**What the task requires:**
From the abstract on primary cementing below, list the two things that placed and hardened cement provides and the three benefits expected for the placed cement slurry when vibrations are added to the inner pipe.

**Source extract:**
----
| dc.description.abstract | Abstract
Primary cementing operations in the oil and gas industry are considered critical and complicated. For cementing operations to be successful, the fluid displacement in the annular volume has to be close to perfect. The overall aim is to completely displace the drilling fluid without contaminating the injected cement slurry, as well as leaving residual drilling fluid behind. The quality of a cement job is crucial for the estimated lifetime of a well, since the placed and hardened cement provides zonal isolation and provides the casing with structural integrity. In the industry, there frequently emerge new techniques for improving cementing operations, a newer technique, with little research surrounding it, is vibrational assisted cementing. The idea is that with added vibrations to the inner pipe the placed cement slurry contains less contamination and provides an overall increased quality and strength. The method is already often used in other industries, for instance in the foundation of buildings where vibrational tools are used to get a stable placement of concrete.
----
**Listed entries:**
According to r2SCAN+rVV10, the (210) CsBaAsSe4 surface [Pnma] has a specific surface energy of 0.3 J/m^2.
According to r2SCAN, of the electrons alone, at long wavelengths, V2Mo2O11 [R-3m] has an optical anisotropy Δn of 0.382 and a n of 2.718.
At the r2SCAN, quasi-harmonic to first order level, BaMg2Si2O7 [C2/c] shows a r²SCAN orientation-averaged coefficient of linear thermal expansion at 300 K of 11.1 ppm/K, an average linear thermal expansion coefficient from 300 to 1000 K calculated with r2SCAN of 12.6 ppm/K, an average Grüneisen parameter at 300 K (r2SCAN) of 1.00, a constant-volume thermal pressure coefficient at 300 K from the r2SCAN functional of 2.14 MPa/K, an α_a (300 K, r2SCAN) of 12.9 ppm/K and a r2SCAN b-axis CTE at 300 K of 13.8 ppm/K.
According to r²SCAN, the (001) NaCaTi2W2FeCo3As6 surface [Pm] (non-spin-polarized) (remark: may be polar) has a specific surface energy of 1.0 J/m^2.
At the r²SCAN level, Sr2C12HF [P-6m2] shows an electron-phonon resistivity at 300 K along the direction of highest conductivity of 5.70 μΩ·cm.
At the r2SCAN+rVV10 level, the (001) surface of Ta2As [P4/nmm] shows a specific surface energy of 0.5 J/m^2.
According to r²SCAN, AgCuHgSiTe4 [I-4] (temperature: 300) has a lattice thermal conductivity κ_L in the c direction at 300 K from the phonon BTE with the r2SCAN functional of 0.96 W/m-K.
According to phonons alone in r2SCAN, at 300 K, Li2La3Se4 [R-3m] (spin-orbit: if heavy) has an intrinsic (phonon-limited) resistivity ρ_e-ph at T = 300 K (r²SCAN plus SOC correction, if any) of 71.58 μΩ·cm and an electron λ_mfp (300 K, r2SCAN, any SOC correction applied) of 3.2 nm.
According to r²SCAN, the (01-13) W2Re6B surface [P-3m1] has a specific surface energy of 2.6 J/m^2.
According to r²SCAN, the (113) Pt5ZnAs surface [P4/mmm] has a WF of 5.2 eV.
At the GGA-PBEsol level, Ti2NbHgB4 [P-6m2] shows a mass per unit volume of 8.02 g/cm3, an E_hull (compound itself excluded from the hull) of 59 meV atom⁻¹ and an electronic density of states at the Fermi level N(E_F) of 0.35 per eV per atom.
According to HSE, SbAsTe3 [Pnma] has a calculated lowest direct bandgap of 0.91 eV.
At the Boltzmann equation in the hybrid HSE06, with Si's mass set to 72.6 level, BeSiO3 [Aem2] (temperature: 300, grain: 20, mass of: Si, mass: 72.6) shows a HSE06 mean phonon thermal conductivity κ_ph from the Boltzmann transport equation for 20 nm grains at 300 K with the mass of one atomic species altered of 8.81 W/m-K.
According to r²SCAN, the (331) LiAgSb surface [F-43m] (remark: perhaps lowered by a distortion) has a specific surface energy of 0.6 J/m^2.
At the r²SCAN level, Re2BeB3 [P3m1] shows a shear modulus of 212 GPa and a Young's modulus of elasticity of 511 GPa.
At the r2SCAN+rVV10 level, Ba3P [P6_3/mcm] (remark: the magnetic order is undecided) shows a largest local moment of 0.05 μB, a saturation magnetic polarisation J_s of 0.04 T and an unsigned degree of spin polarisation at E_F of 10 %.
At the r2SCAN+U level, CuPt3O6 [Cmmm] shows a mean atomic volume of 11 A^3/atom.
According to HSE, CaLa(O2)2F [Cm] has a calculated E_gap of 5.5 eV.
According to HSE, ZrTiO4 [P2/c] has a calculated lowest direct bandgap of 4.43 eV. Measurements on ZrTiO4 (alloy, Pbcn) find a band gap of 3.65 eV (diffuse reflectance at room temperature).
According to r²SCAN, LiLaMg2 [F-43m] has a mean atomic volume of 26 A^3/atom.
At the r2SCAN with the gap of G0W0 from r2SCAN, with independent particles level, MgTi2Ta2O10 [P4_2/mnm] (gap: G0W0, wavelength: 450, height: 90) shows a maximum refractive index over all polarization directions at a wavelength of 450 nm of 2.39.
At the r2SCAN+rVV10 level, the (102) Li3InBi2 surface [I-42d] shows a specific surface energy of 0.5 J/m^2.
According to r²SCAN, calcite LuBO3 has a mean linear thermal expansion coefficient at 300 K within the full quasi-harmonic approximation (r2SCAN) of 3.6 ppm/K, a fraction of the positive contribution to thermal expansion canceled by modes with negative Grüneisen parameters at 300 K (r2SCAN) of 14 %, a r²SCAN coefficient of thermal expansion along the direction of lowest expansion at 300 K of -0.7 ppm/K, a maximum coefficient of linear thermal expansion in any direction at 300 K (r2SCAN) of 12.0 ppm/K, a r2SCAN thermal expansion anisotropy α_max − α_min over the three axes at 300 K of 12.7 ppm/K and a lowest axial thermal expansivity at 300 K from DFT with the r2SCAN functional of -0.7 ppm/K. In experiments on it, the linear thermal expansion coefficient is 11.69 10⁻⁶/K (along c, 293 K, high-temperature powder XRD).
At the r2SCAN+U level, YMnFeO5 [Pbam] shows a bulk modulus B of 183 GPa.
----
**Answer for the task:**
Placed and hardened cement provides:
- zonal isolation
- structural integrity for the casing

Benefits expected for the placed cement slurry when vibrations are added to the inner pipe:
- less contamination
- increased overall quality
- increased overall strength